• Work item:
Nothing but the line holding "DFT (PBEsol) run on IrCo₂AlGa₂" and the lines after it, through the end of the records, should be set down, each exactly as it is.
◇ ◇ ◇ ◇
Simulation summary

mBEEF run on GeSi₅C₂ (Pmm2, no. 25), +3.6% uniaxial strain along [100] finished: density of electronic states g(E) within roughly 0.2 eV on either side of the Fermi level = 0.025 states/eV per atom, strain energy per atom = 13.86 meV atom⁻¹, applied uniaxial stress (σ > 0 for tension) = 8.194 GPa
MACE-MPA-0 (machine-learned potential) run on In₅AlAs₂Sb₄ (P3m1, no. 156), +2% biaxial strain in the (0001) plane, other dimensions held finished: softest optical mode frequency at q = 0 (negative if unstable) = 22.67 cm^-1
HSE06+D3(BJ) run on rhombohedral As₂Te₃, -1.6% biaxial strain in the (0001) plane finished: cell volume per atom = 26 Å³/atom [observed: unstrained As2Te3 (C2/m): volume 28.35 Å³/atom (300 K, diffraction)]
HSE06 hybrid DFT run on CdSiCl₆ (R3̄, no. 148) (remark: doubtful: it includes the strain energy of another functional's geometry) finished: ΔHf = -1.0 eV per atom
optB88-vdW run on TaAu4 (C2/m) finished: density of electronic states g(E) within roughly 0.4 eV on either side of the Fermi level = 0.660 states/eV per atom
HSE06 hybrid DFT run on half-Heusler ZrIrSb finished: softest optical mode frequency at q = 0 (negative if unstable) = 176.1 cm^-1
M06-SX run on HfPd2Al (P63/mmc) finished: calculated Eg = 0.0 eV [observed: HfPd2Al (L2_1, Fm-3m): band gap 0 eV (a metal, no gap)]
DFT (PBEsol) run on Sr₂CdAsSb (Cmc2₁, no. 36), +1.5% biaxial strain in the (010) plane finished: strain energy per atom = 3.362 meV atom⁻¹, ⟨σ∥⟩ (tension positive) = 1.163 GPa
PET-MAD-S 1.6 (machine-learned potential) run on Sc3LiAl2 (P4/mmm) finished: softest optical mode frequency at q = 0 (negative if unstable) = 123.8 cm^-1
r2SCAN meta-GGA run on HgZn₇S₆Te₂ (P3m1, no. 156), +3% biaxial strain in the (0001) plane finished: softest optical mode frequency at q = 0 (negative if unstable) = 21.64 cm^-1, average lattice thermal conductivity at 300 K = 2.660 W m-1 K-1, lattice thermal conductivity κ⊥ (normal to c) at 300 K = 3.214 W m-1 K-1, κl,avg (300 K, no isotope scattering) = 2.716 W m-1 K-1
optB88-vdW run on Ag₂LiAsTeSe₃ (P1, no. 1) finished: CBM effective mass = 0.11 m0
r²SCAN+D4 run on SrCu₂O₂ (I4₁/amd, no. 141), -1.6% uniaxial strain along [110] finished: static relative permittivity = 13
r2SCAN meta-GGA run on Ca4Ru3IrGa2Si2 (Fmm2) finished: average distance from Ru to its 4 nearest neighbors = 2.443 Å
rSCAN run on BaInSb (P3m1, no. 156) finished: harmonic average of the effective mass of holes over crystal directions = 0.211 m0
DFT (PBEsol) run on ZrMoSi (Pnma) finished: density of electronic states g(E) within roughly 0.4 eV on either side of the Fermi level = 0.472 states/eV per atom, VRH shear modulus G = 106.0 GPa, Hill-averaged Young's modulus = 268.4 GPa, Poisson's ratio (Voigt–Reuss–Hill average) = 0.266, longitudinal acoustic velocity (polycrystalline average) = 6.794 km/s, polycrystalline shear wave velocity = 3.834 km/s
PET-OMat-S (machine-learned potential) run on Sc₆SbAs₂Se₃ (C2/m, no. 12) finished: K0 = 78 GPa
DFT (PBEsol) run on HfNb₂N (P4/nmm, no. 129) finished: calculated Eg = 0.0 eV
PET-OMat-S (machine-learned potential) run on BaSr₇Sn₁₆ (Pm, no. 6) finished: K0 = 23 GPa
DFT-LDA run on MgCu2PbTe4 (I-42m) finished: density of electronic states g(E) within roughly 0.2 eV on either side of the Fermi level = 0.226 states/eV per atom
r²SCAN+SOC run on ZrCu3S4 (P-43m), on the lattice of TiCu3S4 (remark: doubtful: the average over energy may be far from the value at the Fermi level itself, and can even change the other way) finished: density of electronic states g(E) within roughly 0.2 eV on either side of the Fermi level = 0.935 states/eV per atom
HSE12s run on SrIrZn₂ (R3m, no. 160), -1.5% biaxial strain in the (0001) plane (remark: without LO-TO splitting) finished: highest-frequency Γ mode without LO–TO splitting = 239 cm^-1
PET-OMat-S (machine-learned potential) run on Mn₂Fe₃ (Fmmm, no. 69) finished: cell volume per atom = 11 Å³/atom
r2SCAN meta-GGA run on Ga₄PAsSb₂ (Amm2, no. 38) finished: CBM effective mass = 0.05 m0
DFT (PBEsol) run on IrCo₂AlGa₂ (I4mm, no. 107) finished: density of electronic states g(E) within roughly 0.4 eV on either side of the Fermi level = 0.439 states/eV per atom, DOS spin polarization near EF = 10.61 %, VRH shear modulus G = 98.32 GPa, Hill-averaged Young's modulus = 255.5 GPa, maximum zone-centre vibrational frequency of the computational cell = 356.4 cm^-1, highest spin moment of any atom = 0.264 μ_B
HSE06 hybrid DFT run on paraelectric BaAl₂O₄ finished: calculated Eg = 5.6 eV [observed: BaAl2O4 (P63): band gap 5.8 eV (approximate)]
r²SCAN+rVV10 run on Ti₃S₂Se₄ (P3̄m1, no. 164) finished: ΔHf = -1.4 eV per atom
HSE06 hybrid DFT run on ScAgPtZn (F-43m) finished: calculated Eg = 0.0 eV
DFT (PBEsol) run on SrMg₂H₆ (P4/mmm, no. 123), at 16 GPa (remark: without LO-TO splitting) finished: highest-frequency Γ mode without LO–TO splitting = 2323 cm^-1
DFT (PBEsol) run on TiAg₂Sb (P4/mmm, no. 123) finished: elastic constant C13 = 80.35 GPa, elastic constant C33 = 150.3 GPa, elastic constant C44 = 45.50 GPa, intraband plasma frequency ωp (isotropic average) = 3.748 eV, ωp (basal plane) = 4.247 eV, intraband plasma energy for polarisation parallel to the c axis = 2.461 eV
evGW@r²SCAN run on Sb₂SnSe₅ (P1, no. 1), -0.8% biaxial strain in the (001) plane finished: calculated Eg = 2.6 eV
HSE06 hybrid DFT run on Li₂CdSnBr₆ (R3, no. 146), -0.75% biaxial strain in the (10-10) plane finished: calculated lowest direct band-gap energy E_dir = 3.467 eV, strain energy per atom = 0.362 meV atom⁻¹, ⟨σ∥⟩ (tension positive) = -0.283 GPa
r²SCAN+SOC run on Rh₅Sn₃ (Cmmm, no. 65) finished: calculated Eg = 0.0 eV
◇ ◇ ◇ ◇
• Output for this task:
DFT (PBEsol) run on IrCo₂AlGa₂ (I4mm, no. 107) finished: density of electronic states g(E) within roughly 0.4 eV on either side of the Fermi level = 0.439 states/eV per atom, DOS spin polarization near EF = 10.61 %, VRH shear modulus G = 98.32 GPa, Hill-averaged Young's modulus = 255.5 GPa, maximum zone-centre vibrational frequency of the computational cell = 356.4 cm^-1, highest spin moment of any atom = 0.264 μ_B
HSE06 hybrid DFT run on paraelectric BaAl₂O₄ finished: calculated Eg = 5.6 eV [observed: BaAl2O4 (P63): band gap 5.8 eV (approximate)]
r²SCAN+rVV10 run on Ti₃S₂Se₄ (P3̄m1, no. 164) finished: ΔHf = -1.4 eV per atom
HSE06 hybrid DFT run on ScAgPtZn (F-43m) finished: calculated Eg = 0.0 eV
DFT (PBEsol) run on SrMg₂H₆ (P4/mmm, no. 123), at 16 GPa (remark: without LO-TO splitting) finished: highest-frequency Γ mode without LO–TO splitting = 2323 cm^-1
DFT (PBEsol) run on TiAg₂Sb (P4/mmm, no. 123) finished: elastic constant C13 = 80.35 GPa, elastic constant C33 = 150.3 GPa, elastic constant C44 = 45.50 GPa, intraband plasma frequency ωp (isotropic average) = 3.748 eV, ωp (basal plane) = 4.247 eV, intraband plasma energy for polarisation parallel to the c axis = 2.461 eV
evGW@r²SCAN run on Sb₂SnSe₅ (P1, no. 1), -0.8% biaxial strain in the (001) plane finished: calculated Eg = 2.6 eV
HSE06 hybrid DFT run on Li₂CdSnBr₆ (R3, no. 146), -0.75% biaxial strain in the (10-10) plane finished: calculated lowest direct band-gap energy E_dir = 3.467 eV, strain energy per atom = 0.362 meV atom⁻¹, ⟨σ∥⟩ (tension positive) = -0.283 GPa
r²SCAN+SOC run on Rh₅Sn₃ (Cmmm, no. 65) finished: calculated Eg = 0.0 eV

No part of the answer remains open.